Kung Pao Chicken

Kung Pao Chicken

By Food E Fare

Kung Pao Chicken is a classic Chinese dish that originated in the Sichuan province of China. It is known for its bold and spicy flavors, combining chicken with peanuts, vegetables, and a flavorful sauce. Here's a basic recipe for making Kung Pao Chicken:


For the Chicken:

  • 1 lb boneless, skinless chicken breasts or thighs, cut into bite-sized pieces
  • 1 tablespoon soy sauce
  • 1 tablespoon rice wine or dry sherry
  • 1 tablespoon cornstarch
  • 1 tablespoon vegetable oil

For the Sauce:

  • 2 tablespoons soy sauce
  • 1 tablespoon hoisin sauce
  • 1 tablespoon rice vinegar
  • 1 tablespoon sugar
  • 1 teaspoon cornstarch

For Stir-Frying:

  • 2 tablespoons vegetable oil
  • 3-4 dried red chilies, halved and seeds removed (adjust to taste)
  • 1/2 cup unsalted dry-roasted peanuts
  • 2 cloves garlic, minced
  • 1 teaspoon ginger, minced
  • 1 bell pepper, diced
  • 1/2 cup diced onion
  • Green onions, chopped, for garnish


Marinate the Chicken:

  • In a bowl, mix the chicken pieces with soy sauce, rice wine (or sherry), cornstarch, and vegetable oil. Let it marinate for at least 15-20 minutes.

Prepare the Sauce:

  • In a small bowl, whisk together the soy sauce, hoisin sauce, rice vinegar, sugar, and cornstarch to make the sauce. Set aside.
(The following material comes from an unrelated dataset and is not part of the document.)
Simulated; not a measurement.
{"formula": "SmAsO4", "space_group": "I4_1/a", "property": "Seebeck coefficient against doping and temperature", "of": {"carriers": "electrons"}, "method": {"name": "Boltzmann equation at a constant relaxation time, on r²SCAN's bands with spin–orbit coupling", "program": "VASP 6.6.1 and BoltzTraP2 26.3.1", "known_error": "In our only tests with gaps over 1 eV in r²SCAN, on three oxides and TiCoSb, whose gaps reach 2.2 eV, it fell short of all 14 measured coefficients, typically by a third."}, "notes": ["The bands are VASP's, with its own PAW files, since our DFT code can't give spin–orbit coupling with the PAW files that we made to hold 4f in the core. So their gap without the coupling can differ from the ground state's.", "BoltzTraP2 interpolated the bands from 195 k-points that symmetry leaves distinct, and misses further points near the edges by about 1 meV.", "Each mass is that of one parabolic band with as many electrons and the same conductivity or Seebeck coefficient.", "The values without an axis are for grains of all orientations side by side.", "While one sign of carrier conducts, the coefficient depends on how the relaxation time changes with energy, and not on its length. The second set of values has scattering in proportion to the density of states, which in doped crystals missed measurements by more, nearly always falling short, and sometimes had the wrong sign.", "Doping only moves the Fermi level in the static crystal's bands, which is crude at 10²¹ per cm³. Phonon drag and polarons are left out, and whether the crystal can be so doped or so heated isn't calculated.", "The remaining notes are on the crystal's structure and ground state.", "Sm is calculated as trivalent, with its 4f electrons held in the core, so their moment and levels are left out. Its PAW file is pslibrary's, regenerated with an added f projector that was set by agreement with VASP.", "Sm's empty 4f level may really lie below the conduction band, and narrow the gap.", "The gap in r²SCAN is usually too narrow, unless a real 4f level lies inside it."], "caution": "Some of these results are doubtful; see the notes after them.", "values": {"net_doping_per_cm3": [1e+18, 1e+19, 1e+20, 1e+21], "seebeck_coefficient_microvolt_per_K": {"300 K": [-424, -240, -151, -87], "600 K": [-641, -447, -278, -142], "900 K": [-737, -540, -348, -175]}, "seebeck_coefficient_with_scattering_by_density_of_states_microvolt_per_K": {"300 K": [-346, -160, -5, -25], "600 K": [-475, -280, -102, -28], "900 K": [-569, -372, -183, -61]}, "seebeck_coefficient_by_axis_microvolt_per_K": {"a": {"300 K": [-429, -247, -164, -91], "600 K": [-656, -462, -291, -147], "900 K": [-747, -549, -357, -180]}, "c": {"300 K": [-412, -225, -115, -69], "600 K": [-594, -400, -233, -119], "900 K": [-698, -500, -312, -154]}}, "conductivity_over_relaxation_time_1e18_per_ohm_m_s": {"300 K": [0.054, 0.53, 4.2, 28], "600 K": [0.037, 0.36, 3.3, 26], "900 K": [0.029, 0.28, 2.8, 24]}, "conductivity_over_relaxation_time_by_axis_1e18_per_ohm_m_s": {"a": {"300 K": [0.056, 0.55, 4.6, 35], "600 K": [0.041, 0.41, 3.9, 33], "900 K": [0.034, 0.34, 3.4, 30]}, "c": {"300 K": [0.051, 0.5, 3.4, 15], "600 K": [0.027, 0.26, 2.2, 13], "900 K": [0.017, 0.17, 1.6, 12]}}, "fermi_level_above_the_conduction_band_bottom_eV": {"300 K": [-0.06, 0.01, 0.11, 0.22], "600 K": [-0.21, -0.09, 0.04, 0.2], "900 K": [-0.41, -0.23, -0.05, 0.16]}, "conductivity_mass_in_electron_masses": {"300 K": [0.52, 0.53, 0.67, 1.0], "600 K": [0.77, 0.78, 0.85, 1.1], "900 K": [0.99, 0.99, 1.0, 1.2]}, "seebeck_mass_in_electron_masses": {"300 K": [0.58, 0.63, 1.3, 3.1], "600 K": [1.6, 1.6, 2.0, 2.8], "900 K": [2.2, 2.2, 2.3, 2.6]}, "highest_power_factor_over_relaxation_time_1e10_W_per_m_K2_s": {"300 K": 22, "600 K": 53, "900 K": 74}, "doping_at_that_power_factor_per_cm3": {"300 K": 7e+20, "600 K": 1e+21, "900 K": 1e+21}, "seebeck_coefficient_at_that_power_factor_microvolt_per_K": {"300 K": -100, "600 K": -142, "900 K": -175}, "gap_of_these_bands_eV": 4.86}, "structure": {"origin_choice": 2, "cell": {"a": 5.071, "c": 11.456}, "sites": [["Sm", "4a", 0, 0.25, 0.125], ["As", "4b", 0, 0.25, 0.625], ["O", "16f", 0.1395, 0.0023, 0.703]], "relaxed_in": "r²SCAN", "starting_structure": "a calculated one from the Materials Project"}, "ground_state": {"method": "r²SCAN", "program": "our DFT code", "energy_above_hull_meV_per_atom": 0, "magnetic_order_without_4f_moments": "none"}, "notes_on_the_results": {"notes": ["The bands have a gap of 4.86 eV, against a gap of 4.88 eV without spin–orbit coupling. The 4f electrons of Sm are held in the core. That leaves out their moments, which would scatter the carriers, and their levels, which may lie in the gap and trap them.", "Within 0.3 eV of their bottom, the conduction bands have minima at Γ (one valley) and at a point near k = (0.12, 0.52, 0) (4 valleys, 0.14 eV higher). Here k is in the reciprocal axes of the conventional cell. Valleys with a barrier of under 15 meV between them count as one.", "The highest power factor is sought among the dopings of 10¹⁷ to 10²¹ per cm³ that give the coefficient the carriers' own sign, and leave the Fermi level within 0.5 eV of the gap. At 600 and 900 K it is still rising at one of those limits."]}, "run_times": {"this_property": ["VASP, r²SCAN single point, 2 runs (12 atoms): 43 s (32 k-points, light settings) and 98 s (144 k-points) on 4 vCPUs (AMD EPYC).", "VASP, r²SCAN single point with band energies (12 atoms, 75 k-points, bands at 91 k-points): 4.6 min on 4 vCPUs (AMD EPYC).", "VASP, r²SCAN+SOC single point with band energies, 3 runs (12 atoms, 75 k-points): from 5.6 min (bands at 21 k-points) to 19 min (bands at 166 k-points) on 16 vCPUs, summing to 32 min.", "BoltzTraP2, band interpolation and Boltzmann transport (12 atoms, 11 bands, 195 irreducible k-points): 6 s on 4 vCPUs (Intel Xeon).", "BoltzTraP2, band interpolation and search for valleys (12 atoms, 11 bands, 195 irreducible k-points): 3 s on 4 vCPUs (Intel Xeon).", "Together these used 9.0 vCPU-hours."]}}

  • Heat 2 tablespoons of vegetable oil in a wok or large skillet over high heat.
  • Add the marinated chicken and stir-fry until it is cooked through and slightly browned. Remove the chicken from the wok and set it aside.

Fry Dried Red Chilies:

  • In the same wok, add a bit more oil if needed. Fry the dried red chilies for a brief moment until they are fragrant, being careful not to burn them.

Add Aromatics and Vegetables:

  • Add minced garlic and ginger to the wok, followed by diced bell pepper and onion. Stir-fry until the vegetables are slightly tender.

Combine Chicken, Sauce, and Peanuts:

  • Return the cooked chicken to the wok. Pour the prepared sauce over the chicken and vegetables. Add dry-roasted peanuts and toss everything together until well-coated and heated through.

Garnish and Serve:

  • Garnish the Kung Pao Chicken with chopped green onions.
  • Serve the dish hot over rice or noodles.